» **Work to complete**:
The lines to reproduce run from the first one below to the line containing "YBiO4 (C2/c) by", both included. Reproduce them exactly and nothing else.

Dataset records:
== == ==
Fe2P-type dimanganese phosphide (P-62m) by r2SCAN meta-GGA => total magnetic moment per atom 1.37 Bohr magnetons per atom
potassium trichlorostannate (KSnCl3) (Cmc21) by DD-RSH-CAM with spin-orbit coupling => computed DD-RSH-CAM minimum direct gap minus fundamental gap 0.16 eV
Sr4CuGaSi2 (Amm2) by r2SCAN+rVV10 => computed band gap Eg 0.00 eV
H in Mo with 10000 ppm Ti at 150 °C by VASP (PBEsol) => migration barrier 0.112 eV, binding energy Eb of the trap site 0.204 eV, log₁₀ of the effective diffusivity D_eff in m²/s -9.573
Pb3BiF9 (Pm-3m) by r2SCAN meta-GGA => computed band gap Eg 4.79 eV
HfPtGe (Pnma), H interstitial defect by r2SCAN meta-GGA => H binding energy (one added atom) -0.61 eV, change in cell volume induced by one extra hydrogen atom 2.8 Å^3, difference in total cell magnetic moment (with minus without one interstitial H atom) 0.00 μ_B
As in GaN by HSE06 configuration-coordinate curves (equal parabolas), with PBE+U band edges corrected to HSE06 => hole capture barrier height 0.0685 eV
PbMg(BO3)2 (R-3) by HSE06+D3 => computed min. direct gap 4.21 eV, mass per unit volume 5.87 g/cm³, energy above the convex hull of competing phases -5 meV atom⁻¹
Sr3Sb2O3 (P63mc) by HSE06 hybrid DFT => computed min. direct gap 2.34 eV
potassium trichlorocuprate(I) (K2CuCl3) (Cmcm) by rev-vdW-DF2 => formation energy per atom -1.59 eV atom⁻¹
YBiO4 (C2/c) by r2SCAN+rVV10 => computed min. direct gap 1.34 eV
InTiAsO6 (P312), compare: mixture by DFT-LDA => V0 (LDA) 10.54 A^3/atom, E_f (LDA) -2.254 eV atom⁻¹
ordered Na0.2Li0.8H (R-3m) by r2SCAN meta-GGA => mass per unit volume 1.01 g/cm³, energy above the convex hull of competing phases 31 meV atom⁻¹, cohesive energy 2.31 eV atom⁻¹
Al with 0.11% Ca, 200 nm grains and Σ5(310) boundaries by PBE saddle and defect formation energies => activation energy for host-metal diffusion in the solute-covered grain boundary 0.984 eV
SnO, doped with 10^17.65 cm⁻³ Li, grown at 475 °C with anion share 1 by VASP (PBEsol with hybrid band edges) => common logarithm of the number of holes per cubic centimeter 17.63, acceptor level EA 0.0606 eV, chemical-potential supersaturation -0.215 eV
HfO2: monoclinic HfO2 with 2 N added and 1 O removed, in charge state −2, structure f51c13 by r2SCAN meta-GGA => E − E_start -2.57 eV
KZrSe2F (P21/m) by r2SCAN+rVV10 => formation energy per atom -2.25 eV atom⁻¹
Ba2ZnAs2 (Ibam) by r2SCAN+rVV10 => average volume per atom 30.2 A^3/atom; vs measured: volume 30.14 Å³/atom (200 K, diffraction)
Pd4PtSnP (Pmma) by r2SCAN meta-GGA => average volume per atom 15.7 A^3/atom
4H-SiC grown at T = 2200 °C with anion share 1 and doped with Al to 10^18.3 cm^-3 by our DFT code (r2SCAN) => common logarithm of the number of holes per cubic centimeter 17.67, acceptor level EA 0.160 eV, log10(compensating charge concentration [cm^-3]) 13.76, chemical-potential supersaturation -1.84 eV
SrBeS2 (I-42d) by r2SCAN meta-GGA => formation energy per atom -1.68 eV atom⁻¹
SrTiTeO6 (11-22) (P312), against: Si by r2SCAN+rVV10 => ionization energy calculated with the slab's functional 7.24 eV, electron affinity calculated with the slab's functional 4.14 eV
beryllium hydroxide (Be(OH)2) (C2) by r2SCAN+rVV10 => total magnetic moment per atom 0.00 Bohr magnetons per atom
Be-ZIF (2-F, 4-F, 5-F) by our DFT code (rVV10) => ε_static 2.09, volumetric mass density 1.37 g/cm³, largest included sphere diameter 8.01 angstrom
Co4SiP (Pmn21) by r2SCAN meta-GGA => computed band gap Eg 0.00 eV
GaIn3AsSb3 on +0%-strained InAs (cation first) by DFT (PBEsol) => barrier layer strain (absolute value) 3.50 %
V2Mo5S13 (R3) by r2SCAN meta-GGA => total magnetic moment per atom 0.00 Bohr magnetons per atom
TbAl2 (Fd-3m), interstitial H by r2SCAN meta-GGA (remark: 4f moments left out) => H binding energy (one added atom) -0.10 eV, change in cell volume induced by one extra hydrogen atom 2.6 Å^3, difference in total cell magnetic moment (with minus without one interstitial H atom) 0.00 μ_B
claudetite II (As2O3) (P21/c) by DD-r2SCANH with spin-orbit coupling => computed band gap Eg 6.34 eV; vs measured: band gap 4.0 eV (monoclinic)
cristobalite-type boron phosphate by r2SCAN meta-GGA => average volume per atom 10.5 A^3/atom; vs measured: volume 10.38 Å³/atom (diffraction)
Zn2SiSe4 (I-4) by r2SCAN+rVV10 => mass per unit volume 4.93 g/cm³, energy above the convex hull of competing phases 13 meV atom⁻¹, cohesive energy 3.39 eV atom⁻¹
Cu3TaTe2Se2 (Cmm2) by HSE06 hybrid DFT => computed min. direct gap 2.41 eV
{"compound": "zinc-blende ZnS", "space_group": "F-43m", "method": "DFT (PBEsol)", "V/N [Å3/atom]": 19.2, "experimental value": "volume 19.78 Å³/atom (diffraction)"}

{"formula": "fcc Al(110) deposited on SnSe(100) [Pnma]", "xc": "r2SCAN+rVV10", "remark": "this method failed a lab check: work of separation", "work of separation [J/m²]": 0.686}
== == ==
» **Output of the exercise**:
Fe2P-type dimanganese phosphide (P-62m) by r2SCAN meta-GGA => total magnetic moment per atom 1.37 Bohr magnetons per atom
potassium trichlorostannate (KSnCl3) (Cmc21) by DD-RSH-CAM with spin-orbit coupling => computed DD-RSH-CAM minimum direct gap minus fundamental gap 0.16 eV
Sr4CuGaSi2 (Amm2) by r2SCAN+rVV10 => computed band gap Eg 0.00 eV
H in Mo with 10000 ppm Ti at 150 °C by VASP (PBEsol) => migration barrier 0.112 eV, binding energy Eb of the trap site 0.204 eV, log₁₀ of the effective diffusivity D_eff in m²/s -9.573
Pb3BiF9 (Pm-3m) by r2SCAN meta-GGA => computed band gap Eg 4.79 eV
HfPtGe (Pnma), H interstitial defect by r2SCAN meta-GGA => H binding energy (one added atom) -0.61 eV, change in cell volume induced by one extra hydrogen atom 2.8 Å^3, difference in total cell magnetic moment (with minus without one interstitial H atom) 0.00 μ_B
As in GaN by HSE06 configuration-coordinate curves (equal parabolas), with PBE+U band edges corrected to HSE06 => hole capture barrier height 0.0685 eV
PbMg(BO3)2 (R-3) by HSE06+D3 => computed min. direct gap 4.21 eV, mass per unit volume 5.87 g/cm³, energy above the convex hull of competing phases -5 meV atom⁻¹
Sr3Sb2O3 (P63mc) by HSE06 hybrid DFT => computed min. direct gap 2.34 eV
potassium trichlorocuprate(I) (K2CuCl3) (Cmcm) by rev-vdW-DF2 => formation energy per atom -1.59 eV atom⁻¹
YBiO4 (C2/c) by r2SCAN+rVV10 => computed min. direct gap 1.34 eV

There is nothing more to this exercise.